Very short book, and the Morlocks were far more creepy in the original work as oppose to the films. Late last night I was unable to fall asleep until I had gone around checking the locks on the doors etc.

However, there is something dissatisfying with this dystopian fiction. It is a little older, and perhaps it was a time for rather disconnected intellectuals. Something in this book which was kept out of the films by good judgement (in my opinion) was that after he has spent some time with the Eloi and the Morlocks, the Time Traveller goes further into the future, and the story is just a bit stupid.

Missing from H.B.Wells conception of the universe is what might be called 'the emotional realm'. It is written from the perspective of a rather rational scientific approach and as a result things turn out in a way they do not in real life. Eccentric scientific theories take over the everything, effect everything and leave no room for real life that usually runs with a more emotional energy knitting everything together. (There is scientific precedence for this in string theory where emotional energy is known to complete strings and allow them to vibrate).

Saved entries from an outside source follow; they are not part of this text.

Calculated properties

cubic TiLaO3 (space group Pm-3m)
functional: SCAN
mean density of states in a window of roughly ±0.2 eV centred on E_F: 0.412 states/eV per atom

## cubic BP, Si interstitial, electrically neutral
HSE results
remark: from a small supercell, whose images affect the defect strongly
d(Si–B) to the closest B atom: 1.88 Å
k_stretch(Si–B) for the nearest B: 16.6 eV/Å²
d(Si–P) to the closest P atom: 2.06 Å
k_stretch(Si–P) for the nearest P: 18.8 eV/Å²
Si–B distance (2nd to 3rd nearest B atoms): 2.20 Å
k_stretch(Si–B) for the 2nd–3rd closest B atoms to Si: 4.0 eV/Å²

## cubic BAs in F-43m, cubic, substitutional Si impurity at the As site, defect charge of -1
HSE results
Si-B bond length (4 nearest B atoms): 2.03 Å
Si–B stretching force constant for the 4 nearest B neighbors: 9.4 eV/Å²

Calculated properties

formula  space group  system  method  remark  top zone-centre optical mode [cm^-1]  measured
Al5B2P2As5  R3m  -  GFN1-xTB (tight binding)  without LO-TO splitting  682  -
SnAgAs  C2  -  PET-OMat-S (machine-learned potential)  without LO-TO splitting  225  -
gallium oxide  Pbca  -  r2SCAN meta-GGA  without LO-TO splitting  718  Ga2O3 (monoclinic beta, C2/m): highest zone-centre phonon = 766.9 cm⁻¹ (single crystal, 293 K, polarized micro-Raman)
In2AuNi5  I4/mmm  -  SevenNet-l3i5 (machine-learned potential)  without LO-TO splitting  239  -
HfCu2P2  P-3m1  under biaxial strain of -1% in the (0001) plane  DFT (PBEsol)  without LO-TO splitting  361  -
CdLi4N2  C2/m  -  MACE-MPA-0 (machine-learned potential)  without LO-TO splitting  597  -
In2B2PAsSb2  Amm2  -  MACE-MPA-0 (machine-learned potential)  without LO-TO splitting  461  -
Fe2ZrSn2  I4/mmm  -  PET-OMat-S (machine-learned potential)  without LO-TO splitting  225  -
21H-SiC  P3m1  -  DFT (PBEsol)  without LO-TO splitting  950  SiC (3-layer polytype, F-43m): highest zone-centre phonon = 795 cm⁻¹ (Raman)
Ta2FeCo2  Immm  -  EAM (force field)  doubtful: it relaxed to a cell whose proportions differ from the given one's by over 8%; without LO-TO splitting  376  -
PbPd5P  P4/mmm  -  DFT (PBEsol)  without LO-TO splitting  328  -
Rb4NaInLi2Te4  I-42m  -  r2SCAN meta-GGA  without LO-TO splitting  228  -
AlRh2Ta  P4/mmm  -  BEEF-vdW  without LO-TO splitting  326  -
BaOsF6  R-3m  -  SevenNet-l3i5 (machine-learned potential)  without LO-TO splitting  601  -
Fe3AlSn2  P6/mmm  -  DFT (PBEsol)  without LO-TO splitting  337  -
CrCa2O3Cl  P4/nmm  -  r2SCAN+rVV10  without LO-TO splitting  726  -
CaGe4O9  C2  -  rigid-ion Morse (force field)  without LO-TO splitting  993  -
GaAs3Sb4Se4Te8  Pm  -  PET-OMAD-S+D3(BJ) (machine-learned potential)  without LO-TO splitting  203  -
europium disilicide  I41/amd  -  r2SCAN meta-GGA  without LO-TO splitting  460  -
FeLuSi  P-62m  -  DFT (PBEsol)  without LO-TO splitting  358  -
LaAlWO6  P312  -  PET-OMat-S (machine-learned potential)  without LO-TO splitting  778  -
Pd7V  I4/mmm  -  SevenNet-l3i5 (machine-learned potential)  without LO-TO splitting  221  -
half-Heusler PbPdZr  -  -  DFT-LDA  doubtful: the cell isn't fully relaxed; without LO-TO splitting  195  -
CoFe4Nb  F-43m  -  PET-OMat-S (machine-learned potential)  without LO-TO splitting  400  -
YGa2ScN4  Pmm2  -  DFT (PBEsol)  without LO-TO splitting  639  -
Fe2Ca3O4Cl2  I4/mmm  -  PET-OMat-S (machine-learned potential)  without LO-TO splitting  570  -
GaAuS2  P42/m  -  DFT (PBEsol)  without LO-TO splitting  375  -
In2NiCu4Ag  Pm  -  PET-OMat-S (machine-learned potential)  without LO-TO splitting  205  -
Sr2ZrTaO6  I4/m  -  SevenNet-0 (machine-learned potential)  without LO-TO splitting  665  -
AlIrTiCa  F-43m  -  N12  without LO-TO splitting  333  -
LiAg2TlSe2  P-3m1  -  DFT (PBEsol)  without LO-TO splitting  211  -
MnNi2  P-3m1  -  DFT-LDA  not the ground state; without LO-TO splitting  280  -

Put more simply; real life is made of intense passion and this is missing from Wells' conception of the universe. Any dystopian fiction might realise that that intense passion is very often negative. There is simply, no Islam in The Time Machine, 1984 or Brave New World (although Brave New World comes closer). There are no aggressive satanists. Passionate in their commitment to true evil. In the Time Machine, injustice has worked out because of a kind of subconscious mistake of nature, but we know in real life there are negative forces controlling, or attempting to control outcomes, from a position of malevolent planning (and, I should add, positive forces opposing them).

The Hunger Games capture this a little more with the abject cruelty of the games themselves and the egotistical, self righteous, ever vengeful anger of the governmental tyrants. The Hunger Games was written by a woman.

My next likely book is Stephen Kings 'The Stand'. Which is about 1300 pages long. It is the world after a plague has ravaged everything and then people start getting dreams of a 'dark prince'. Stephen King does at least capture that passionate evil of the negative.

Perhaps the reason negative religious passion is not captured in more fiction books is because of the response to Salman Rushdie. I'm sure there are plenty of good writers though that could knit together a story with that and other concepts.